TASK OBJECTIVE: Take the lines from the beginning of the data below through the line holding "calculation that gave" and return exactly those.
○ ○ ○
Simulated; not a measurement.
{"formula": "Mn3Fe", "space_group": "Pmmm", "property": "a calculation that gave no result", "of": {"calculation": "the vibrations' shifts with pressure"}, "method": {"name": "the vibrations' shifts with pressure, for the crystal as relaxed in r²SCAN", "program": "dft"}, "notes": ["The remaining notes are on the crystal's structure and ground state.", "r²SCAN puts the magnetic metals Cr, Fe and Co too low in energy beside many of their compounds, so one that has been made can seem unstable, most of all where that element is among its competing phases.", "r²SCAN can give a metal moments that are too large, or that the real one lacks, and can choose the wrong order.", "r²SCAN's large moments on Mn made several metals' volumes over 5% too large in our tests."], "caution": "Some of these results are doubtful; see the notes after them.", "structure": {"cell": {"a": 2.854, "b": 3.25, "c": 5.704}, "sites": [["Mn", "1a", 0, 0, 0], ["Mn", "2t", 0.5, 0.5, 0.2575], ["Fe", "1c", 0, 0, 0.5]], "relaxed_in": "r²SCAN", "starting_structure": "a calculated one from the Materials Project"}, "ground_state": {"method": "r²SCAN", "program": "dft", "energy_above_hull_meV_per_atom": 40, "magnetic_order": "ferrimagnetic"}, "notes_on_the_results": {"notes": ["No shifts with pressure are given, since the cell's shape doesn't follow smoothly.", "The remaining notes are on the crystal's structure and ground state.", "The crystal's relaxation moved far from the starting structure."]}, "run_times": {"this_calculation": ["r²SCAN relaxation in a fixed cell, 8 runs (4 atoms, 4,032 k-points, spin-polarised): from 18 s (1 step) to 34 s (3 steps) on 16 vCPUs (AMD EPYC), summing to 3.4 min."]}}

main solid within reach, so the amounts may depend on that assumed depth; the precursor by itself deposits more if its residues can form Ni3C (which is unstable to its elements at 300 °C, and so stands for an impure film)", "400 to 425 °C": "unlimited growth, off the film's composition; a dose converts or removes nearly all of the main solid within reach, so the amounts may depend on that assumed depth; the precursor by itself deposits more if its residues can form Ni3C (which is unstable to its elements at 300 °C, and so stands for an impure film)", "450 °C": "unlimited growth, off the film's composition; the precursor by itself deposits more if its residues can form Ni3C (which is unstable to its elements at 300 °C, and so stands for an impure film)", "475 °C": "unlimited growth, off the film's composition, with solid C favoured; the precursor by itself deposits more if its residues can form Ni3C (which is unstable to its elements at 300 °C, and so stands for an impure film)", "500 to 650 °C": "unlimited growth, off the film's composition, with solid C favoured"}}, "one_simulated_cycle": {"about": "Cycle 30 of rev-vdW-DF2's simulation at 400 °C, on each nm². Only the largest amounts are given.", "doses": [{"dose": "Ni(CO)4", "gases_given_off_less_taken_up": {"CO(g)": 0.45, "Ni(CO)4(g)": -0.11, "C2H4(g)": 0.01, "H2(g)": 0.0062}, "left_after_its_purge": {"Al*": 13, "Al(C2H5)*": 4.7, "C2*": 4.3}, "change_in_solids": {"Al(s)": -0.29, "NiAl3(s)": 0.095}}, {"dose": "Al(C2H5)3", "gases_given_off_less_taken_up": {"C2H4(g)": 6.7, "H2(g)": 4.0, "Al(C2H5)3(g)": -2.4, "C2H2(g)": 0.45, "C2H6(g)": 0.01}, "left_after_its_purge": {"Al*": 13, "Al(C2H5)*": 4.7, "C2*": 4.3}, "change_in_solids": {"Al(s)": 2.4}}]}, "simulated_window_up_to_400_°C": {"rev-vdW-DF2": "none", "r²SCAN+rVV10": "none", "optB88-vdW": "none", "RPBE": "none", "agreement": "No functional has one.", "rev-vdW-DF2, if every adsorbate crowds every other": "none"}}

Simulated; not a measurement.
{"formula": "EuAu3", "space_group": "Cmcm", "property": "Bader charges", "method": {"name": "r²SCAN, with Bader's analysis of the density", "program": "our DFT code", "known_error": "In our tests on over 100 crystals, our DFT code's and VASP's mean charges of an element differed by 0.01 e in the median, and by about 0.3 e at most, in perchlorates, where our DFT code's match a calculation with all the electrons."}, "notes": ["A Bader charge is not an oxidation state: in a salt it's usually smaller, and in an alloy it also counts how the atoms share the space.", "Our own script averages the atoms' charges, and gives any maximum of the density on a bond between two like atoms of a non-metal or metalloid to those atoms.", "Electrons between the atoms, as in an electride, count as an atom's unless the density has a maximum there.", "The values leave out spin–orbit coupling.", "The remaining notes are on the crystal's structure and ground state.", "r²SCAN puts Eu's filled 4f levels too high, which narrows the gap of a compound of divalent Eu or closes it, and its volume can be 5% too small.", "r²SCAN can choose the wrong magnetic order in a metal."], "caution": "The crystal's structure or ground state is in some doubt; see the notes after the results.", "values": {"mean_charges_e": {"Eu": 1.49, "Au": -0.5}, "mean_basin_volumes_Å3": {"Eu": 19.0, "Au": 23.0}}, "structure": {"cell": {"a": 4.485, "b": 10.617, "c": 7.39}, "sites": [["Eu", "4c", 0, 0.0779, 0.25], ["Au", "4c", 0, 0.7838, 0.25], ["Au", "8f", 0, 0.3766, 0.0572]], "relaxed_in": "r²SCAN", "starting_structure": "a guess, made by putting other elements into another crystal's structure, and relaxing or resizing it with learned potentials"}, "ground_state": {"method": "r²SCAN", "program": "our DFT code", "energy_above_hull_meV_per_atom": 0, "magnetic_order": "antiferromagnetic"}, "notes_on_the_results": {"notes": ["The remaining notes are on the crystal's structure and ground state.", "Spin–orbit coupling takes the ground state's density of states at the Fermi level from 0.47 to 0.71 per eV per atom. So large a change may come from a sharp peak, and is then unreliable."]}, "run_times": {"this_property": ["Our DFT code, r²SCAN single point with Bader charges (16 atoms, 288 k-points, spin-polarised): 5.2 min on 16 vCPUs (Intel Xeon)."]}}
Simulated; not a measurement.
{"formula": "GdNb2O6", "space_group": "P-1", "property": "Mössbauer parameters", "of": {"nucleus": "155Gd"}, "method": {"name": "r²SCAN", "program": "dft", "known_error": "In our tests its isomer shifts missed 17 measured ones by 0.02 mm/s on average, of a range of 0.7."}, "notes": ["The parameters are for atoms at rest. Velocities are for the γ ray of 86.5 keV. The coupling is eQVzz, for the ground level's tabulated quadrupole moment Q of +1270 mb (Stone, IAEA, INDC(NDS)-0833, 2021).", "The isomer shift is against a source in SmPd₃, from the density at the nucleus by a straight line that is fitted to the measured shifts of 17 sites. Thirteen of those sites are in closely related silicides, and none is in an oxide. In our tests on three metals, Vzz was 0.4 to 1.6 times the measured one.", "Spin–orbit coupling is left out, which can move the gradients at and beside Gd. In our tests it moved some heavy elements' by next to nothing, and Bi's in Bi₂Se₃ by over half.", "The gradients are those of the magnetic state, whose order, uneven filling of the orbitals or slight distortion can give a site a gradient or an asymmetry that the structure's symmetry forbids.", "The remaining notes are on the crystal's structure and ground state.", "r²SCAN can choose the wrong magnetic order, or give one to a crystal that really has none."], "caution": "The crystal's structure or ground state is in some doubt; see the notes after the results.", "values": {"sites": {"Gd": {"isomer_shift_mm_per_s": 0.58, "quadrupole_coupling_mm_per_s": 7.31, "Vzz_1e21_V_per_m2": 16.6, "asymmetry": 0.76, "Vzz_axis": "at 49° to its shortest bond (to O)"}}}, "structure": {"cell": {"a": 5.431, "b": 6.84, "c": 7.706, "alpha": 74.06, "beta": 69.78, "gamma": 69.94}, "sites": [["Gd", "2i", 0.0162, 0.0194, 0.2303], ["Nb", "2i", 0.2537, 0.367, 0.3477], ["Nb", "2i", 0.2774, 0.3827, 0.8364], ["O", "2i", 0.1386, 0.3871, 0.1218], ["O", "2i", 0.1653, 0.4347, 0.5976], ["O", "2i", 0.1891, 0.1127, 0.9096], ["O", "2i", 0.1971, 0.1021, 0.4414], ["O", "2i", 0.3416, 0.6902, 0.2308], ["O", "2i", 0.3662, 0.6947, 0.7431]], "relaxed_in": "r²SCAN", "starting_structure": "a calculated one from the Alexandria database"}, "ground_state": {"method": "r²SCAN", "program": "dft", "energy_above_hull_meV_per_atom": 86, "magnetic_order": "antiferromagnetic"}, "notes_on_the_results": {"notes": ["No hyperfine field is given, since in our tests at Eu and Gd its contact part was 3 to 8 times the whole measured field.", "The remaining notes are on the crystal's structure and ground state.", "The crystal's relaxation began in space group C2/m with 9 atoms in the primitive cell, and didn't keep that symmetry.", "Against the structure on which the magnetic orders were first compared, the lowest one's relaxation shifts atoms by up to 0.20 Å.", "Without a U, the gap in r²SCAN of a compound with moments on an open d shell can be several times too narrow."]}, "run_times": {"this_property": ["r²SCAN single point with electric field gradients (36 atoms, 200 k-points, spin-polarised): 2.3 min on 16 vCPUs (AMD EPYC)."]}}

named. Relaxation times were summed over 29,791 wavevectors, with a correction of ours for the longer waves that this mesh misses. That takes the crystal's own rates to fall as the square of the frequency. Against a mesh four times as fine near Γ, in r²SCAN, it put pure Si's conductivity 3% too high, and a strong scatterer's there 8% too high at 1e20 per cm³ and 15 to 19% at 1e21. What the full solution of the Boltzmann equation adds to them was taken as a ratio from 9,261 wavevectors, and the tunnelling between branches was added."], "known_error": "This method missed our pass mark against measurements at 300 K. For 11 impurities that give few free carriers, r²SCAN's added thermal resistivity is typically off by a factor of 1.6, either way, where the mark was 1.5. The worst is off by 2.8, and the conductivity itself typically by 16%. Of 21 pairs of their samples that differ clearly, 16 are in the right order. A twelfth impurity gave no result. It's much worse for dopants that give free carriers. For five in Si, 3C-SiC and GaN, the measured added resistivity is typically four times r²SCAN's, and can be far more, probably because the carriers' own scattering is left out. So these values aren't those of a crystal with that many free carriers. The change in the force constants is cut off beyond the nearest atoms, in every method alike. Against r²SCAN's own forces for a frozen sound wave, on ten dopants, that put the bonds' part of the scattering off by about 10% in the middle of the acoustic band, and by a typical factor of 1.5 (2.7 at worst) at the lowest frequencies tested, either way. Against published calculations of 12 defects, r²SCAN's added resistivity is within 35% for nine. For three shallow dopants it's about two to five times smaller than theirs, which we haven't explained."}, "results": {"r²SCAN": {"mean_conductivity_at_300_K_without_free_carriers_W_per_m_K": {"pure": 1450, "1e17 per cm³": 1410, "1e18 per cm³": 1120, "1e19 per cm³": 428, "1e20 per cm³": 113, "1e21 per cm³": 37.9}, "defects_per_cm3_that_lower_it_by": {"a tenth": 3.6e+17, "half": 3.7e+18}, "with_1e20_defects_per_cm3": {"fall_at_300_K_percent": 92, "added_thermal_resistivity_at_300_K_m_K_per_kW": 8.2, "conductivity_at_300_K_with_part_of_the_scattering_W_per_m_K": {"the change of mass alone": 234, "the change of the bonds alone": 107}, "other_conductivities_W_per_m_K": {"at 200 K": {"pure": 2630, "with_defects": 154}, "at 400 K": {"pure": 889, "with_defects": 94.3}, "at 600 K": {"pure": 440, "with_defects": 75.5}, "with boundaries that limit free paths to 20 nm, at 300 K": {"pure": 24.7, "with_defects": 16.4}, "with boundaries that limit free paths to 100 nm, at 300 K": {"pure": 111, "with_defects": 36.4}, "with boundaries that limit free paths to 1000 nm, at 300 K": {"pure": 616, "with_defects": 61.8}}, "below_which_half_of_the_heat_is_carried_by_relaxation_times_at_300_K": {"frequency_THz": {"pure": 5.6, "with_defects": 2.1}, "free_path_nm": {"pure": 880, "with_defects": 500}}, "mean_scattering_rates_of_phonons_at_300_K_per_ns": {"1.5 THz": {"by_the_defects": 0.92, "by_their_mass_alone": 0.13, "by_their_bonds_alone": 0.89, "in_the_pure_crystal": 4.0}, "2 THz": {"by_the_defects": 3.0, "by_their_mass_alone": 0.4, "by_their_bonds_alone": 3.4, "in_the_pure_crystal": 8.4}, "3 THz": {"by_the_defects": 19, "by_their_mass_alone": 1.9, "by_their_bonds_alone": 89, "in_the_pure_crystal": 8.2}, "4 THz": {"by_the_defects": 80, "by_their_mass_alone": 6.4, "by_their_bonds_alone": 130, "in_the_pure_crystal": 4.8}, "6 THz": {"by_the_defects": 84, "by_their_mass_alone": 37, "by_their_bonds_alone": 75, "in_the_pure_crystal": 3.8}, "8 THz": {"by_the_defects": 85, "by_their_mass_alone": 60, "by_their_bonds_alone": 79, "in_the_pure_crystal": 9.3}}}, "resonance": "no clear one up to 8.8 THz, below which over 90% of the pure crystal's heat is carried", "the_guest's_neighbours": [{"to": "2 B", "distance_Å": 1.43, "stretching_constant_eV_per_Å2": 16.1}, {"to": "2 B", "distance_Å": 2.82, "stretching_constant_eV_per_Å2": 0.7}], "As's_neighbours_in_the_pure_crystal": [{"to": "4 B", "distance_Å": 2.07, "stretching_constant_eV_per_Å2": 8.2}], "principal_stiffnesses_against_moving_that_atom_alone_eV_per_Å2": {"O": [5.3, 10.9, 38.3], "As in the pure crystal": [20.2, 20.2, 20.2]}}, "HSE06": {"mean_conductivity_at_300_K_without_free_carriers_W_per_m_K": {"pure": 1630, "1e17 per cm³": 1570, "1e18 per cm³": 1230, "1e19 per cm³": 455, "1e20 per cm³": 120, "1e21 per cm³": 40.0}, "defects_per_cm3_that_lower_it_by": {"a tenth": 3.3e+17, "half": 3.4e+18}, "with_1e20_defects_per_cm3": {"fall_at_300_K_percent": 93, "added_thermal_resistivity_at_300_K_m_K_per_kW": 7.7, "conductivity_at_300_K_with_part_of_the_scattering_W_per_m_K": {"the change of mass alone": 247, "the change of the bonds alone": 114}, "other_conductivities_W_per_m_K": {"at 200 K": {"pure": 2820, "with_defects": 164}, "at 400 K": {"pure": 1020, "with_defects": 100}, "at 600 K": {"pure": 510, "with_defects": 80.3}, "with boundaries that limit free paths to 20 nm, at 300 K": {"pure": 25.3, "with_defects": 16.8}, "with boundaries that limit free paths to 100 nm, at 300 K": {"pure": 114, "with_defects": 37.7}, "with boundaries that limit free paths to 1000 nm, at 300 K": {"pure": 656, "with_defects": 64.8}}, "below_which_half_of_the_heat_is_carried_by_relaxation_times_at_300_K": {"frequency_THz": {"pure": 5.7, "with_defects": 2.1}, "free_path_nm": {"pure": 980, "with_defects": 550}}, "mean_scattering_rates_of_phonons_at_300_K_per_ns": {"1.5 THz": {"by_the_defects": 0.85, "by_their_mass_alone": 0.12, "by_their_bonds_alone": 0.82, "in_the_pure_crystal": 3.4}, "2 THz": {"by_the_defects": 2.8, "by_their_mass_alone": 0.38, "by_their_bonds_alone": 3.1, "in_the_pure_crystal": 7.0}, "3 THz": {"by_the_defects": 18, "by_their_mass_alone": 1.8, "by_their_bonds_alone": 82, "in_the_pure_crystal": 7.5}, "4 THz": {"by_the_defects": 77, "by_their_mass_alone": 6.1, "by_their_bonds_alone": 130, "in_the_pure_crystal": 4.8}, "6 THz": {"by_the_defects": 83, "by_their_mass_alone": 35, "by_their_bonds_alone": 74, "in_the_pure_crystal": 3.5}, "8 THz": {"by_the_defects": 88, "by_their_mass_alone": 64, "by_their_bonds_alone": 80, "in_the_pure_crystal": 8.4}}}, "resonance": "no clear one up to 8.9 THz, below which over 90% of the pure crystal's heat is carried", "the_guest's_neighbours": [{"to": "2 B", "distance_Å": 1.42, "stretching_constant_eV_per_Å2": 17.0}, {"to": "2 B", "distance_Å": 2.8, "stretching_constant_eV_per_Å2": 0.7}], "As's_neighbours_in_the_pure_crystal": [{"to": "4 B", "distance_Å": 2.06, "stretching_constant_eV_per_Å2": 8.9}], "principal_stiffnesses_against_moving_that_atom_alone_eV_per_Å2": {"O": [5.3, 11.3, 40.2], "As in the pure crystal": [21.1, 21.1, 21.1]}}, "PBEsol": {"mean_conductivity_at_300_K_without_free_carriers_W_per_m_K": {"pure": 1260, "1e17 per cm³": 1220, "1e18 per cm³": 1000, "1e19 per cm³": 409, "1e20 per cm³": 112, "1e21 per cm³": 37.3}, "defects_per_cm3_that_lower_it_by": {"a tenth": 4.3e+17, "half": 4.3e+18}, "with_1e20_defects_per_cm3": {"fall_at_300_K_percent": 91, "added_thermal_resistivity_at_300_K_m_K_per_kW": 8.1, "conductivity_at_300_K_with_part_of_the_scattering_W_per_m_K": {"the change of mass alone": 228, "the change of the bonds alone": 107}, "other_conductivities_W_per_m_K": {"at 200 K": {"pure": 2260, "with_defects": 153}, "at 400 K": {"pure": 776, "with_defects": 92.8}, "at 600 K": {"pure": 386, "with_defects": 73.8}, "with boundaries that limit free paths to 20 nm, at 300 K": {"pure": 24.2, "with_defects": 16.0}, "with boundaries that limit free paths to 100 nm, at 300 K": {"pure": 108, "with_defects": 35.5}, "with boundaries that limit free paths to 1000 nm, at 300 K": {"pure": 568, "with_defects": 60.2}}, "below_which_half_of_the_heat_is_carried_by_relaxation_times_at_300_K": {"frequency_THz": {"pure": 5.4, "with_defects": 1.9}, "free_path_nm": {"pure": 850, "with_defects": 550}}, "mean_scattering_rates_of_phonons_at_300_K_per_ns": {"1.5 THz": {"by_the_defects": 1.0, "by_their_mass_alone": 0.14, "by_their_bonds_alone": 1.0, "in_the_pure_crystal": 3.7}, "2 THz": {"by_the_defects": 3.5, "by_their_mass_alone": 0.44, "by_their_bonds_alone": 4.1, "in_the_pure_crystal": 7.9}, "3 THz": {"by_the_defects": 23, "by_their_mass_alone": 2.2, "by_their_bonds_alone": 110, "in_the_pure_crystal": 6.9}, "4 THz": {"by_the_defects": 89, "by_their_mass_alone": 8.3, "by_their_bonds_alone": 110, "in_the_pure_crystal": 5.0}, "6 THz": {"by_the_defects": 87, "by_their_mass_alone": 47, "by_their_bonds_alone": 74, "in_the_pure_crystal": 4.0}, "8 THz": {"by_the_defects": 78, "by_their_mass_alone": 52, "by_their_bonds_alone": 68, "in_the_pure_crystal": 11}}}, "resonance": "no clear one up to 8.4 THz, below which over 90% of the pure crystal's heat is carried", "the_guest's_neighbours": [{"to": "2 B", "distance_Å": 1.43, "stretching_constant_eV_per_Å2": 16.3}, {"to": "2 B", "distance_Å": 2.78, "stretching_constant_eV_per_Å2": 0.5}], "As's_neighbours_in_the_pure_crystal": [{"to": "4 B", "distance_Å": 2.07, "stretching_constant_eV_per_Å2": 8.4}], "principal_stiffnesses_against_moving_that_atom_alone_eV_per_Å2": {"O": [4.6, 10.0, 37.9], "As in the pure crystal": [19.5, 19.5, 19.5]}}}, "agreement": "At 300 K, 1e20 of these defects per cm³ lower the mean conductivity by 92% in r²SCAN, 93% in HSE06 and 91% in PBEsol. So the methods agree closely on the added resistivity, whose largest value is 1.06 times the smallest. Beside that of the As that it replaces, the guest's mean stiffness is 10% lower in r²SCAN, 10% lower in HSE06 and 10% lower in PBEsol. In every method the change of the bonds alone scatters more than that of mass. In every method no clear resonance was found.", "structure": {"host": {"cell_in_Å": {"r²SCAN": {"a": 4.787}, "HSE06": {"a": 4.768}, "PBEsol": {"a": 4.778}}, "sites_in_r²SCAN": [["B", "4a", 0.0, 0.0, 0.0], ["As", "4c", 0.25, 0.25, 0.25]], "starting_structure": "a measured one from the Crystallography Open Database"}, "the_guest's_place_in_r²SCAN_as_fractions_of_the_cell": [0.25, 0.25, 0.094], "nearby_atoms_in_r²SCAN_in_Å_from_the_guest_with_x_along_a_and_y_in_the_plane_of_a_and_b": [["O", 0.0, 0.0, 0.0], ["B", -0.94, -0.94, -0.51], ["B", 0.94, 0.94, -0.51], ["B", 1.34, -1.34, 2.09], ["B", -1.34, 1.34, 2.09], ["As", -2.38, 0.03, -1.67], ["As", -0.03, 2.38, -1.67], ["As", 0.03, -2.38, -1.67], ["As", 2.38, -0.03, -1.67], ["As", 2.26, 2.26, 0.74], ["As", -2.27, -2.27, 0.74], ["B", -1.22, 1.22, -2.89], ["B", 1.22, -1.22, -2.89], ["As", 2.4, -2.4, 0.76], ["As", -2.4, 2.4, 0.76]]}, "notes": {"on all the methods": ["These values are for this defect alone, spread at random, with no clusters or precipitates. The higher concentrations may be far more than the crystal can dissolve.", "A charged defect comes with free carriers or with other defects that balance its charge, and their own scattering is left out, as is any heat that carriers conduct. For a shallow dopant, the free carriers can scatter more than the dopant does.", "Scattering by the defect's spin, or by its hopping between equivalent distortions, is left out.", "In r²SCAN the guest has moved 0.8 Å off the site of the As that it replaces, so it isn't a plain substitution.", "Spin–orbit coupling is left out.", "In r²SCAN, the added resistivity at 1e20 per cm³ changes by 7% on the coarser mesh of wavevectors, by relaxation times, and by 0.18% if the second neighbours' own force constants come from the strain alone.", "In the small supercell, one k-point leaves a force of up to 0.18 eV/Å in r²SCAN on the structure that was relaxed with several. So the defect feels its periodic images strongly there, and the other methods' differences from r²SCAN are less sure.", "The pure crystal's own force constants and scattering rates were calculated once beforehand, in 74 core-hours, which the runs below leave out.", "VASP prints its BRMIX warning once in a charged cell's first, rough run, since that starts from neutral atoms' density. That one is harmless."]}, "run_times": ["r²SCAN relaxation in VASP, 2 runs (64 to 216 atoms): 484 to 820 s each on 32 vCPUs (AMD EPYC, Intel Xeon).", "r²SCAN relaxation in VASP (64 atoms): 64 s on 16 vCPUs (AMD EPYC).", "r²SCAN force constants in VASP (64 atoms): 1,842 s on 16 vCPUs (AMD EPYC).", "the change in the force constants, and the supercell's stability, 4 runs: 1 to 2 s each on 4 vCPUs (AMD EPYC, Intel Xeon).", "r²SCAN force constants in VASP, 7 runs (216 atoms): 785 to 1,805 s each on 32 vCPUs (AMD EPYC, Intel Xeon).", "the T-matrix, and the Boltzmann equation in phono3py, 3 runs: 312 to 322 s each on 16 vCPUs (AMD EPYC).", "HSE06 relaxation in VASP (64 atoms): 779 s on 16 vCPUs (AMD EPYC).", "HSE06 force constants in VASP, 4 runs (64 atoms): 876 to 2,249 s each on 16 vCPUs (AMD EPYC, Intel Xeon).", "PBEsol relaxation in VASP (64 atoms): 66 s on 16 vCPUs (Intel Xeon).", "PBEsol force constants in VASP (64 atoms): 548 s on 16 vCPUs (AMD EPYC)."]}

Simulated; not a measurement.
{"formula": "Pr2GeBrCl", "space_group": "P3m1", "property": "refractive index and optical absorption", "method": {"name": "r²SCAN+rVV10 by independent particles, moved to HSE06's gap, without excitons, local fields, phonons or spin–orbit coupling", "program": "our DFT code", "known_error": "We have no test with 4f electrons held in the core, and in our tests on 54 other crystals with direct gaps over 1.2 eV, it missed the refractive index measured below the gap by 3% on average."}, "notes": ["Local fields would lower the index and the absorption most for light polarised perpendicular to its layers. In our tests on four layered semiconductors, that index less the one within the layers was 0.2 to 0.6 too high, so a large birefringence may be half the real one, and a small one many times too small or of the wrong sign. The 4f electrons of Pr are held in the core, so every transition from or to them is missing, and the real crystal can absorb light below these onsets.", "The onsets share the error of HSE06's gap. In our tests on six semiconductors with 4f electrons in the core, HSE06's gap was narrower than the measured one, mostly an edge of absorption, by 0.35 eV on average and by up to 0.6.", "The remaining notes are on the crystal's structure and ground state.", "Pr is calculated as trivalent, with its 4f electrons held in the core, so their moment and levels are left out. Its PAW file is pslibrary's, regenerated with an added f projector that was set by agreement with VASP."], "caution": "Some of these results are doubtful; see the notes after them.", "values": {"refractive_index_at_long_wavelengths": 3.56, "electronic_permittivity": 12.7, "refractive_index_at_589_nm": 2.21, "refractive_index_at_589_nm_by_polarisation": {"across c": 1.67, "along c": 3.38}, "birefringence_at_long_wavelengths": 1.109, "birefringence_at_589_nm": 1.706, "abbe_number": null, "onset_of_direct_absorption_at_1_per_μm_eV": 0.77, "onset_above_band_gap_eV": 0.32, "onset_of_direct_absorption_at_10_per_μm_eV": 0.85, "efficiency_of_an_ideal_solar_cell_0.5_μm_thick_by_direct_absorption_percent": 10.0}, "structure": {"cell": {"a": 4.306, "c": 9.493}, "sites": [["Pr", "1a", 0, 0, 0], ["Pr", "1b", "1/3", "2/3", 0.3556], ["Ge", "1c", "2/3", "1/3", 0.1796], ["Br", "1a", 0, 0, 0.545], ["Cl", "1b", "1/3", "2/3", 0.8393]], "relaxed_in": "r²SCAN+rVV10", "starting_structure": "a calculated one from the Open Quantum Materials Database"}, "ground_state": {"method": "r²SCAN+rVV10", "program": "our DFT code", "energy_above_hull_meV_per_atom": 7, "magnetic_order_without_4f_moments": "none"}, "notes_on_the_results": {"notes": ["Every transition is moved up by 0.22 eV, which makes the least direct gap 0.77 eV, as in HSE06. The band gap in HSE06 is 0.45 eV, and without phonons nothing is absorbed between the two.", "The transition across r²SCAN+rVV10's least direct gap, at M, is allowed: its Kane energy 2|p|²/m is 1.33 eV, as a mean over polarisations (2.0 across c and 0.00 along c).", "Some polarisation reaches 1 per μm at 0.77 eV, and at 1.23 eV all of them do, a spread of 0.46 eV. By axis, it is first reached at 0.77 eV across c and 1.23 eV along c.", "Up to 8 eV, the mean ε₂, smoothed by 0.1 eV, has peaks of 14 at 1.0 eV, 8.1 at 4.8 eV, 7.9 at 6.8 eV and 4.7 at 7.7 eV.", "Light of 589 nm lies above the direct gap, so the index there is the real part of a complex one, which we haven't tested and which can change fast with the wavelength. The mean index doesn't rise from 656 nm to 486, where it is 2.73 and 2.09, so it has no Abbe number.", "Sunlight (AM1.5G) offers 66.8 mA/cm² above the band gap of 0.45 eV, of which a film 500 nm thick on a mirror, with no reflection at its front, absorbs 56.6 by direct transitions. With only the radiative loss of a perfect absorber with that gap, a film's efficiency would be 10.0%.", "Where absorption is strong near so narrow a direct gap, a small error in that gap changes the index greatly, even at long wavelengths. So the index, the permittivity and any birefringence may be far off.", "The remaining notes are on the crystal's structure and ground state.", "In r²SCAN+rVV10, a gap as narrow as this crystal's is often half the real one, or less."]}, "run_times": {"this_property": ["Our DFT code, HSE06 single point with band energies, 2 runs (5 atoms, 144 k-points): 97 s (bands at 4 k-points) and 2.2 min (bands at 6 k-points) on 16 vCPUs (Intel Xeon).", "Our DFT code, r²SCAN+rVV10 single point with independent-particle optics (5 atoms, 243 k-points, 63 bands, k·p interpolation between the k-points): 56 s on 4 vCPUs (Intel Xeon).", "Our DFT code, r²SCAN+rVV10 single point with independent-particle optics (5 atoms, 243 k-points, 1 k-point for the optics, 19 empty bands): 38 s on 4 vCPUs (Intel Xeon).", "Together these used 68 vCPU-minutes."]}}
○ ○ ○
ANSWER SECTION:
Simulated; not a measurement.
{"formula": "Mn3Fe", "space_group": "Pmmm", "property": "a calculation that gave no result", "of": {"calculation": "the vibrations' shifts with pressure"}, "method": {"name": "the vibrations' shifts with pressure, for the crystal as relaxed in r²SCAN", "program": "dft"}, "notes": ["The remaining notes are on the crystal's structure and ground state.", "r²SCAN puts the magnetic metals Cr, Fe and Co too low in energy beside many of their compounds, so one that has been made can seem unstable, most of all where that element is among its competing phases.", "r²SCAN can give a metal moments that are too large, or that the real one lacks, and can choose the wrong order.", "r²SCAN's large moments on Mn made several metals' volumes over 5% too large in our tests."], "caution": "Some of these results are doubtful; see the notes after them.", "structure": {"cell": {"a": 2.854, "b": 3.25, "c": 5.704}, "sites": [["Mn", "1a", 0, 0, 0], ["Mn", "2t", 0.5, 0.5, 0.2575], ["Fe", "1c", 0, 0, 0.5]], "relaxed_in": "r²SCAN", "starting_structure": "a calculated one from the Materials Project"}, "ground_state": {"method": "r²SCAN", "program": "dft", "energy_above_hull_meV_per_atom": 40, "magnetic_order": "ferrimagnetic"}, "notes_on_the_results": {"notes": ["No shifts with pressure are given, since the cell's shape doesn't follow smoothly.", "The remaining notes are on the crystal's structure and ground state.", "The crystal's relaxation moved far from the starting structure."]}, "run_times": {"this_calculation": ["r²SCAN relaxation in a fixed cell, 8 runs (4 atoms, 4,032 k-points, spin-polarised): from 18 s (1 step) to 34 s (3 steps) on 16 vCPUs (AMD EPYC), summing to 3.4 min."]}}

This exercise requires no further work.